How is "at most one arrow" used to proof a special category gives rise to a preorder set?

Question

I'm working on exercise 2 on page 1 of Basic Category Theory By Jaap van Oosten.

The problem is:

If $\mathcal{C}$ is a category such that $\mathcal{C}_0$ is a set, and such that for any two objects $X, Y$ of $\mathcal{C}$ there is at most one arrow: $x \rightarrow y$, then $\mathcal{C}_0$ is a preorder set.

I try to prove this by using the definition of preorder set:

• element: all objects in $\mathcal{C}$
• binary relation: $f: a \rightarrow b$ is corresponding to $a \le b$.
• reflexivity: implied by identity morphisms of $\mathcal{C}$.
• transitivity: implied by composition of $\mathcal{C}$.

It seems the condition at most one arrow is not used anywhere. Does my proof work? Am I missing something?

Answer 1

The problem is in the statement : any set is a preorder (for example declare all the elements to be minimal).

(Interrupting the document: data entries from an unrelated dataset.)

When interstitial O in MgZnO2 (P3m1) is calculated with r2SCAN with HSE06 band edges (remark: further charges may be stable), the number of unpaired electrons (q = +1) is 1, the number of unpaired electrons (q = 0) is 0.00 and the number of unpaired electrons (q = -2) is 0.00.
We ran r2SCAN with HSE06 band edges on N substituting for O in Y2MoO3(SeO3)3 (P-1) (2i Wyckoff site with reduced coordinates (0.08, 0.6, 0.38)) and found that its number of unpaired electrons (q = +1) is 0.00, its number of unpaired electrons (q = 0) is 1 and its number of unpaired electrons (q = -1) is 0.00.
We ran r2SCAN+rVV10 with HSE06 band edges on Br vacancy in Mg2BrCl3 (R-3m) (remark: further charges may be stable) and found that its number of unpaired electrons (q = +1) is 0.00, its number of unpaired electrons (q = 0) is 1 and its number of unpaired electrons (q = -1) is 0.00.
We ran r2SCAN with HSE06 band edges on La substituting for Ba in BaTi2F10 (C2/c) (remark: further charges may be stable; Its formation energy is below zero at every Fermi level, so either the crystal takes up this defect in bulk, or a competing phase that would limit it isn't listed) and found that its number of unpaired electrons (q = +1) is 0.00 and its number of unpaired electrons (q = 0) is 1.
We ran r2SCAN with HSE06 band edges on Al substituting for Mg in Cu2MgSiTeSe3 (Cm) and found that its number of unpaired electrons (q = +1) is 0.00 and its number of unpaired electrons (q = 0) is 1.
We ran r2SCAN with HSE06 band edges on a vacancy on the O sublattice in palladium selenate (PdSeO4) (C2/c) (frac. coords [0.18, 0.08, 0.78], Wyckoff symbol 8f) (remark: further charges may be stable) and found that its number of unpaired electrons (q = 0) is 0.00 and its number of unpaired electrons (q = -1) is 1.
When a native Se interstitial in KCu2NbSe4 (Ama2) is calculated with r2SCAN+rVV10 with HSE06 band edges, the number of unpaired electrons (q = 0) is 0.00, the number of unpaired electrons (q = -1) is 1 and the number of unpaired electrons (q = -2) is 0.00.
When Ge substituting for As in lanthanum diarsenide (LaAs2) (P21/c) (4e site (0.28, 0.62, 0.45)) is calculated with r2SCAN+rVV10 with HSE06 band edges, the number of unpaired electrons (q = 0) is 1 and the number of unpaired electrons (q = -1) is 0.00.
When substitutional Br in diamond (carbon) is calculated with r2SCAN with HSE06 band edges, the number of unpaired electrons (q = +3) is 0.00, the number of unpaired electrons (q = +2) is 1, the number of unpaired electrons (q = +1) is 0.00, the number of unpaired electrons (q = 0) is 1 and the number of unpaired electrons (q = -1) is 2.
When a native Ga interstitial in perovskite YGaO3 is calculated with r2SCAN with HSE06 band edges (remark: further charges may be stable), the number of unpaired electrons (q = +3) is 0.00, the number of unpaired electrons (q = +2) is 1 and the number of unpaired electrons (q = +1) is 0.00.
When Ca vacancy in CaSnO3 (R-3) is calculated with r2SCAN with HSE06 band edges, the number of unpaired electrons (q = +2) is 2, the number of unpaired electrons (q = +1) is 1, the number of unpaired electrons (q = 0) is 0.00, the number of unpaired electrons (q = -1) is 1 and the number of unpaired electrons (q = -2) is 0.00.
When interstitial I in ScI3 (R-3) is calculated with r2SCAN+rVV10 with HSE06 band edges, the number of unpaired electrons (q = +1) is 0.00, the number of unpaired electrons (q = 0) is 1 and the number of unpaired electrons (q = -1) is 0.00.
We ran r2SCAN with HSE06 band edges on a vacancy on the N sublattice in Ca3BN3 (P4/mmm) (1c lattice site at (0.5, 0.5, 0) in reduced coordinates) (remark: further charges may be stable) and found that its number of unpaired electrons (q = +2) is 1 and its number of unpaired electrons (q = +1) is 0.00.
When a vacancy on the Cd sublattice in defect chalcopyrite CdAl2Te4 is calculated with r2SCAN+rVV10 with HSE06 band edges, the number of unpaired electrons (q = -1) is 1 and the number of unpaired electrons (q = -2) is 0.00.
When a native O interstitial in Zn2BeO3 (Imm2) is calculated with r2SCAN with HSE06 band edges, the number of unpaired electrons (q = +1) is 1, the number of unpaired electrons (q = 0) is 0.00, the number of unpaired electrons (q = -1) is 1 and the number of unpaired electrons (q = -2) is 0.00.
We ran r2SCAN with HSE06 band edges on N substituting for S in ZnBe2S3 (Fdd2) (Wyckoff 16b, (x, y, z) = (0.02, 0.42, 0.62)) and found that its number of unpaired electrons (q = +1) is 0.00, its number of unpaired electrons (q = 0) is 1 and its number of unpaired electrons (q = -1) is 0.00.
We ran r2SCAN with HSE06 band edges on S substituting for F in barium zinc fluoride (BaZnF4) (Cmc21) (4a (0, 0.08, 0.55)) (remark: further charges may be stable) and found that its number of unpaired electrons (q = +3) is 0.00, its number of unpaired electrons (q = +1) is 0.00, its number of unpaired electrons (q = 0) is 1 and its number of unpaired electrons (q = -1) is 0.00.
When Mg on Ga's site in La2GaN3 (C2/c) is calculated with r2SCAN with HSE06 band edges (remark: further charges may be stable), the number of unpaired electrons (q = 0) is 1 and the number of unpaired electrons (q = -1) is 0.00.
When O substituting for P in In4AsP3 (Amm2) (Wyckoff position 4d (0, 0.25, 0.62)) is calculated with r2SCAN+rVV10 with HSE06 band edges, the number of unpaired electrons (q = +1) is 0.00 and the number of unpaired electrons (q = 0) is 1.
When a vacancy on the Cd sublattice in CdPtGeO5 (C2/c) is calculated with r2SCAN with HSE06 band edges (remark: further charges may be stable), the number of unpaired electrons (q = -1) is 1 and the number of unpaired electrons (q = -2) is 0.00.
When Cl substituting for O in Fr3Lu(PO4)2 (P-3m1) (Wyckoff 2d, x = 1/3, y = 2/3, z = 0.87) is calculated with r2SCAN with HSE06 band edges, the number of unpaired electrons (q = +1) is 0.00, the number of unpaired electrons (q = 0) is 1 and the number of unpaired electrons (q = -1) is 0.00.
We ran r2SCAN with HSE06 band edges on In substituting for Cd in CdSnF6 (R-3) (remark: further charges may be stable) and found that its number of unpaired electrons (q = +1) is 0.00 and its number of unpaired electrons (q = 0) is 1.
We ran r2SCAN with HSE06 band edges on a native Zn interstitial in zinc aluminate spinel (remark: further charges may be stable) and found that its number of unpaired electrons (q = +2) is 0.00 and its number of unpaired electrons (q = +1) is 1.
We ran r2SCAN with HSE06 band edges on a Ge-on-Zn antisite defect in CdZnGe2P4 (I-4) and found that its number of unpaired electrons (q = +2) is 0.00, its number of unpaired electrons (q = +1) is 1 and its number of unpaired electrons (q = 0) is 0.00.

The correct statement of the exercise should be as follow (at least I guess this is what the author means) :

Let $\mathsf{Pos}$ be the category whose objects are posets and whose morphisms are non decreasing maps. Let $\mathsf{Slim}$ be the category whose objects are the categories $\mathcal C$ such that $\mathcal C_0$ is a set and that for every $x,y \in \mathcal C_0$ there is at most one arrow $x \to y$ and whose morphisms are the functors between such categories.

Then show that $\mathsf{Pos}$ is equivalent to $\mathsf{Slim}$.